Which Of These Byron Bay Holiday Activities Will You Try First?
A Byron Bay camping holiday at Broken Head Holiday Park is always going to be fun. You’ll be in the great outdoors, beside sea and sand and surrounded by tropical flora and fauna. But, for many holidaymakers (and families with young children in particular) you’ll need a lot more than an impressive landscape to keep everyone amused – regardless of how mesmerising it is.
Luckily there are plenty of activities to amuse and entertain a range of age groups on a Byron Bay camping holiday. There’s beachcombing, surfing, trekking or visiting the nature reserves to see if you can spot some of Australia’s most endangered wildlife, for instance. Then again, you can go visiting the nearby towns with their unique, individual attractions and where you can spend hours shopping or golfing and later sampling some of the gorgeous home cooking in cafes and restaurants (you’ll find plenty of the latter dotted throughout Byron Bay incidentally).

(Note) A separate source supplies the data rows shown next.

Read every value below as a machine-learned estimate of what the stated method would give, not as a calculation or measurement. Some random noise has been added.

Entry for C occupying one Si site sitting between the NiGe film and the SiGe(001) surface (remark: an idealized interface): ML-predicted r2SCAN dopant segregation energy (positive if the dopant prefers the semiconductor interior to every interface site) = 0.10 eV.
Applied to the complex formed when one Mo atom in an interstitial position joins the vacancy-centred S3V cluster in germanium (remark: all defects neutral), ML-predicted HSE06 gives the stepwise interstitial binding energy as about 2.21 eV.
With the ML-predicted HSE06 functional, the association energy (energy released on pairing, with all species neutral) for an extra vanadium atom between lattice sites in the first coordination shell of an interstitial Li atom in Ge works out to 1.04 eV.
The ML-predicted r2SCAN+rVV10 value of the relaxed interfacial work of separation for Pt(001) in contact with RuO2(101) (rutile structure) across an interface containing 9.6 atoms of S per square nanometre (remark: this method has passed no lab check, and failed one on pairs that react) is about 0.5 J/m2.
For a system consisting of an interface holding 8.1e14 atoms/cm² of C between Co(0001) and molybdenum disilicide-type WSi2(001) (remark: this method has passed no lab check, and failed one on pairs that react), the ML-predicted r2SCAN+rVV10 relaxed separation energy per unit area is 3.1 J/m².
ML-predicted HSE06 puts the neutral-pair binding energy for a pair of adjacent defects in silicon comprising the Nb interstitial and one Zr atom in an interstitial position at 1.3 eV.
Estimated interface segregation energy (lowest-energy interface site minus semiconductor bulk site) for interstitial Fe in the interfacial region of Bi/Si(001) (remark: an idealized interface) (ML-predicted r2SCAN): -0.8 eV.
Estimated by a model fitted to DFT

compound & method & ideal work of separation [J/m²] \\
\hline
hexagonal La(0001) grown on fcc Al(111) & ML-estimated r2SCAN+rVV10 & 2.21 \\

Here at Broken Head Holiday Park we always find plenty to do when not working, so we’ve put together a list of some our favourite past times.
1. Go bush walking
Always a favourite on a Byron Bay camping holiday seeing as there are so many semi-tropical rain forests and coastal paths to choose from, bush walking is probably one of the most popular past times for tourists and campers who book with us. And no wonder: there are actually a total of eight official Nature Reserves in the area to choose from – one of which is right on our doorstep here at Broken Head Holiday Park.
Some of the trails actually combine both coastal walking and trekking though rain forest, giving you the chance to see stunning marine life such as humpback whales, dolphins and rays, as well as endangered frogs, koala bears and bush turkey – and all within the space of half a day.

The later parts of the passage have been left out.